Model Railroad Club of Toronto opens its doors to the public

Members of the Model Railroad Club of Toronto may call it operations, but David MacLean admits it really is playing with model trains. But, the track in Liberty Village is not your average toy train, it's a miniature world.

"It's like a giant game," club member MacLean said. "Each car can be shipped to tasks and destinations."

Every inch of the 5,000 feet of track was built by hand. It has been under construction at its current location for 62 years.

The club was founded in 1938 by Borden Lilley and Harry Ebert. Originally located in Ebert's basement, the Model Railroad Club of Toronto moved to Toronto's Union Station.

When the Second World War ended the club moved to Liberty Village, into what once was a machine gun firing range, according to MacLean, and some pre-1946 pieces were moved and remain intact.

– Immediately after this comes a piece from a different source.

[8.39, 5.47, 7.94], "O54": [10.08, 0.16, 1.62], "O56": [1.73, 2.37, 9.25], "O57": [1.38, 8.09, 5.81], "O58": [1.04, 3.17, 4.49], "O60": [-0.27, 1.69, 10.93], "O61": [-1.04, 3.44, 3.31], "O63": [2.77, 10.86, 8.78], "O64": [1.33, 7.65, 9.96], "O65": [10.53, 6.46, -0.29], "O66": [7.95, 1.1, 9.79], "O67": [1.59, 7.74, 2.87], "O69": [8.18, 5.52, 5.33], "O70": [9.96, 10.02, 6.68], "O72": [10.26, 1.08, 8.35], "O73": [2.66, 10.09, 4.02], "O74": [3.6, 4.58, 8.89], "O75": [2.57, 3.29, 6.51], "Ta76": [1.02, 9.45, 3.43], "Ta77": [4.22, 2.83, 1.98], "Ta80": [3.15, 1.24, 9.88], "Ta81": [9.17, 4.57, 4.05], "Ta84": [5.15, 5.25, 9.98], "Ta88": [4.25, 3.71, 7.19], "Ta89": [7.33, 3.79, 1.24], "Ta91": [-0.07, 2.9, 9.4], "Ta92": [0.91, 4.32, 6.22], "Ta93": [10.98, 4.7, 0.16], "Ta95": [7.94, 3.97, 8.8], "Ta97": [8.68, 6.84, 6.57], "Ta98": [8.55, 0.36, 0.48], "Ta101": [0.09, -0.09, 0.64], "Ta102": [9.02, 7.93, 3.14], "Ta103": [2.18, 6.13, 9.32], "S105": [0.09, 2.54, 3.56]}}, {"charge": "−1", "unpaired_electrons": 0, "carriers": "on or beside the defect", "lowest_of_the_charges_tried_at_fermi_levels": "above 3.09 eV", "formation_energy_in_r2scan_ev": 9.46, "correction_included_in_hse06_ev": 0.15, "bonds_of_the_added_S": "O at 1.50, O at 1.51, O at 1.57 Å", "other_minima": [{"uncorrected_energy_over_this_in_hse06_ev": 2.55, "unpaired_electrons": 0, "carriers": "some trapped elsewhere in the film"}], "unpaired_electrons_tried_in_either_method": [0, 2], "starts": {"HSE06": 2, "r²SCAN": 41}, "largest_force_ev_per_angstrom": 0.024, "relaxed_positions_of_atoms_that_moved_over_0.15_angstrom": {"O1": [8.31, 7.9, 9.51], "O2": [6.07, 2.78, 2.32], "O3": [7.75, 10.1, 8.35], "O4": [4.15, 1.8, 8.27], "O5": [6.19, 0.94, 4.32], "O6": [5.81, 6.82, 9.25], "O8": [10.79, 1.12, 4.32], "O9": [8.56, 0.53, 5.87], "O10": [6.07, 9.28, 10.42], "O12": [0.03, 3.49, 7.62], "O13": [9.3, 9.98, 0.0], "O14": [6.82, 10.79, 1.26], "O15": [1.01, 10.87, 2.23], "O16": [0.23, 3.19, 0.29], "O17": [8.5, 7.65, 1.28], "O18": [5.87, 4.03, 8.54], "O19": [5.45, 4.33, 0.63], "O21": [9.8, 6.2, 3.21], "O23": [9.6, 3.59, 9.53], "O24": [7.68, 4.77, 2.77], "O25": [9.38, 4.37, 0.98], "O26": [8.22, 2.97, 4.66], "O27": [3.75, 1.7, 3.26], "O30": [3.14, 4.29, 2.42], "O31": [4.86, 0.31, 10.35], "O32": [7.98, 2.59, 7.47], "O33": [5.27, 8.52, 1.79], "O34": [7.41, 4.56, -0.66], "O35": [10.71, 4.61, 5.24], "O36": [10.36, 7.2, 7.42], "O38": [4.64, -0.35, 1.9], "O39": [7.2, 7.84, 6.96], "O40": [9.65, 7.82, 5.15], "O42": [10.64, 8.72, 2.34], "O44": [3.67, 2.18, 0.31], "O45": [3.51, 6.14, 10.64], "O46": [-0.04, 10.16, 4.97], "O48": [8.14, 2.12, 0.99], "O49": [0.7, 5.01, 9.85], "O50": [0.84, 5.5, 1.83], "O51": [5.57, 3.05, 6.0], "O52": [4.11, 6.59, 2.99], "O53": [8.4, 5.48, 7.92], "O54": [10.18, 0.28, 1.59], "O56": [1.69, 2.29, 9.31], "O57": [1.35, 8.12, 5.77], "O58": [1.04, 3.14, 4.49], "O60": [-0.39, 1.15, 10.56], "O61": [-1.04, 3.47, 3.29], "O63": [2.75, 10.86, 8.79], "O64": [1.37, 7.65, 9.98], "O65": [10.57, 6.4, -0.38], "O66": [7.98, 1.0, 9.8], "O67": [1.7, 7.82, 2.89], "O69": [8.18, 5.52, 5.32], "O70": [9.94, 10.02, 6.7], "O72": [10.2, 1.14, 8.19], "O73": [2.65, 10.17, 4.09], "O74": [3.57, 4.58, 8.89], "O75": [2.57, 3.26, 6.51], "Ta76": [1.04, 9.48, 3.49], "Ta77": [4.27, 2.9, 1.94], "Ta80": [3.14, 1.21, 9.9], "Ta81": [9.2, 4.55, 4.03], "Ta84": [5.12, 5.26, 9.98], "Ta87": [9.62, 7.98, -0.2], "Ta88": [4.24, 3.72, 7.19], "Ta89": [7.38, 3.82, 1.23], "Ta91": [-0.12, 2.79, 9.52], "Ta92": [0.89, 4.27, 6.25], "Ta93": [11.05, 4.62, 0.27], "Ta95": [7.93, 3.98, 8.77], "Ta97": [8.66, 6.84, 6.54], "Ta98": [8.59, 0.35, 0.49], "Ta99": [8.45, 0.58, 8.01], "Ta101": [0.07, -0.29, 0.67], "Ta102": [9.05, 7.92, 3.11], "S105": [0.07, 2.47, 3.55]}}]}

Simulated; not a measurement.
{"formula": "FeF2", "space_group": "P4_2/mnm", "property": "relaxed structure and ground state", "method": {"name": "vdW-DF-cx", "program": "VASP 6.6.1", "in_general": "The crystal is relaxed with density functional theory in VASP, a plane-wave PAW code, using vdW-DF-cx, a nonlocal van der Waals functional, with spin. DFT starts from a learned potential's guess (PET-MAD or PET-OMat) where that lies near the starting structure, and from the starting structure too where the guess goes far. A few collinear magnetic orders are tried wherever a moment survives, and the relaxation keeps the starting symmetry unless such an order lowers it. All this is at 0 K, for perfectly ordered crystals, without zero-point energy, spin–orbit coupling or a Hubbard U. VASP gives the energies, forces and stresses, and our own optimiser moves the atoms and the cell, with the stress corrected for the finite cutoff.", "caveats": ["This functional's exchange is a GGA's, which makes a magnetic insulator's gap far too narrow, or closes it. In our test rev-vdW-DF2 gave NiCl₂ 1.0 eV, where HSE06 gave 4.2."]}, "notes": ["This functional's exchange is a GGA's, which makes a magnetic insulator's gap far too narrow, or closes it. In our test rev-vdW-DF2 gave NiCl₂ 1.0 eV, where HSE06 gave 4.2."], "structure": {"cell": {"a": 4.658, "c": 3.33}, "sites": [["Fe", "2a", 0, 0, 0], ["F", "4f", 0.3005, 0.3005, 0]], "relaxed_in": "vdW-DF-cx", "starting_structure": "a measured one from the Crystallography Open Database", "before_relaxation": {"space_group": "P4_2/mnm", "cell": {"a": 4.695, "c": 3.31}, "sites": [["Fe", "2a", 0, 0, 0], ["F", "4f", 0.301, 0.301, 0]]}}, "values": {"volume_Å3_per_atom": 12.04, "density_g_per_cm3": 4.31, "formation_energy_eV_per_atom": -1.899, "band_gap_eV": 0.33, "least_direct_gap_eV": 0.33, "magnetic_order": "antiferromagnetic", "net_spin_moment_μB_per_formula_unit": 0.0, "largest_atomic_spin_moment_μB": 3.3}, "measured": ["Measured at an unlisted temperature: a = 4.695 Å and c = 3.310 Å (Baur and Khan, Acta Crystallographica B, 1971; COD 9007536). The relaxed volume is 1.0% smaller. In the measured cell, the relaxed fractional coordinates put every atom within 0.01 Å of its measured place."], "notes_on_the_results": {"notes": ["Relaxed FeF₂: space group P4_2/mnm, 6 atoms in the primitive cell, 12.04 Å³ per atom, 4.31 g/cm³", "Neighbours: Fe has 6 F (2 at 1.98 and 4 at 2.12 Å) [FeF₆ octahedron, angles 77 to 103°]. F has 3 Fe (1 at 1.98 and 2 at 2.12 Å). The shortest Fe–Fe distance is 3.33 Å.", "Formation energy: −1.899 eV per atom, from ferromagnetic bcc Fe (space group Im-3m) and F₂ molecules.", "Magnetism: antiferromagnetic, with no net moment. Spins are parallel out to 3.33 Å, and opposed in all of the Fe–Fe pairs at 3.69 Å and in none at 4.66 Å. The spins form alternating (100) layers, 2.3 Å apart. The moments within atomic spheres, whose radii are about 0.4 of each atom's shortest bond and so grow with it, are Fe ±3.30 μB.", "This is the lowest state found from nine collinear starts. On the structure relaxed from parallel spins, rougher runs with fewer k-points give the states these energies in meV per Fe, by the share of Fe–Fe pairs that are opposed: this order (none at 3.36 Å, all at 3.70 Å and none at 4.66 Å), −48; none at 3.36 Å, half at 3.70 Å and all at 4.66 Å, −28; none at 3.36 Å, half at 3.70 Å and half at 4.66 Å, −24; half at 3.36 Å, half at 3.70 Å and half at 4.66 Å, −20; all at 3.36 Å, half at 3.70 Å and half at 4.66 Å, −20; parallel, 0. With each relaxed and with the full k-points, this state lies 50 meV per Fe below parallel spins. The list leaves out further states, from −19.8 up.", "Band gap (vdW-DF-cx): 0.33 eV, direct, at A. The valence bands are as high at a point near k = (0.5, 0.5, 0.36), to within 0.01 eV. Here k is in the reciprocal axes of the conventional cell."]}, "run_times": {"this_calculation": ["VASP, vdW-DF-cx single point, 13 runs: from 25 s (6 atoms, 175 k-points, light settings) to 3.0 min (12 atoms, 64 k-points, spin-polarised, light settings) on 16 vCPUs, summing to 15 min.", "VASP, vdW-DF-cx single point (24 atoms, 32 k-points, spin-polarised, light settings): 3.6 min on 32 vCPUs (Intel Xeon).", "The learned potential PET-OMat, finite-difference Hessian to precondition DFT's relaxation, 2 runs (6 atoms): 7 to 9 s each on 4 vCPUs (AMD EPYC).", "VASP, vdW-DF-cx relaxation, 2 runs (6 atoms, spin-polarised): 74 s (175 k-points, 3 steps) and 4.2 min (250 k-points, 4 steps) on 16 vCPUs.", "VASP, vdW-DF-cx single point with band energies (6 atoms, 300 k-points, bands at 305 k-points, spin-polarised): 1.7 min on 16 vCPUs (AMD EPYC).", "Together these used 7.7 vCPU-hours."]}}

"The concept is set and has been since the 1950s," he said. "It's a fictitious railway called the Central Ontario Railway."

Every last inch of the model has meticulous detail. The ads on the sides of the buildings promote 5 cent cigarettes. The railway stations in the towns, from Lilleyburg to Ebertville, are spacious so lots of people can come and go as would have been the norm 60 years ago.

There are 700 freight cars, 100 passenger cars and 70 locomotives in the layout. Surrounding the tracks are highly detailed scenes of mountain climbers, waterways, and even a car-crash over an embankment.

It is all fully functional right down to the signals and lights. One person can run one train and it takes about 20 minutes for the trains to travel the scaled-down equivalent of 10 miles.

MacLean got involved through his father who first took him to an open house in 1970, when he was eight-years-old. He has been a member since 1990.

John Barton, known as the 'Trainman', at 80 is the club's oldest member.

"I've always like things that are scaled,' Barton said.

To say he simply likes the perfectly scaled models may be a bit of an understatement for a man who over the years has spent somewhere in the vicinity of 12,500 hours working on the track.

The Model Railroad Club of Toronto held its annual public open house on Feb. 10 and 17. A third open house is scheduled for Feb. 24 from noon to 4:30 p.m. Admission is $8 for adults, $5 for seniors and $4 for children. In addition, the club runs an operating session on the first Wednesday of every month which, MacLean said, the public is welcome to attend.

The club is located at 171 East Liberty Street, Unit 220 near the corner of Hanna Avenue.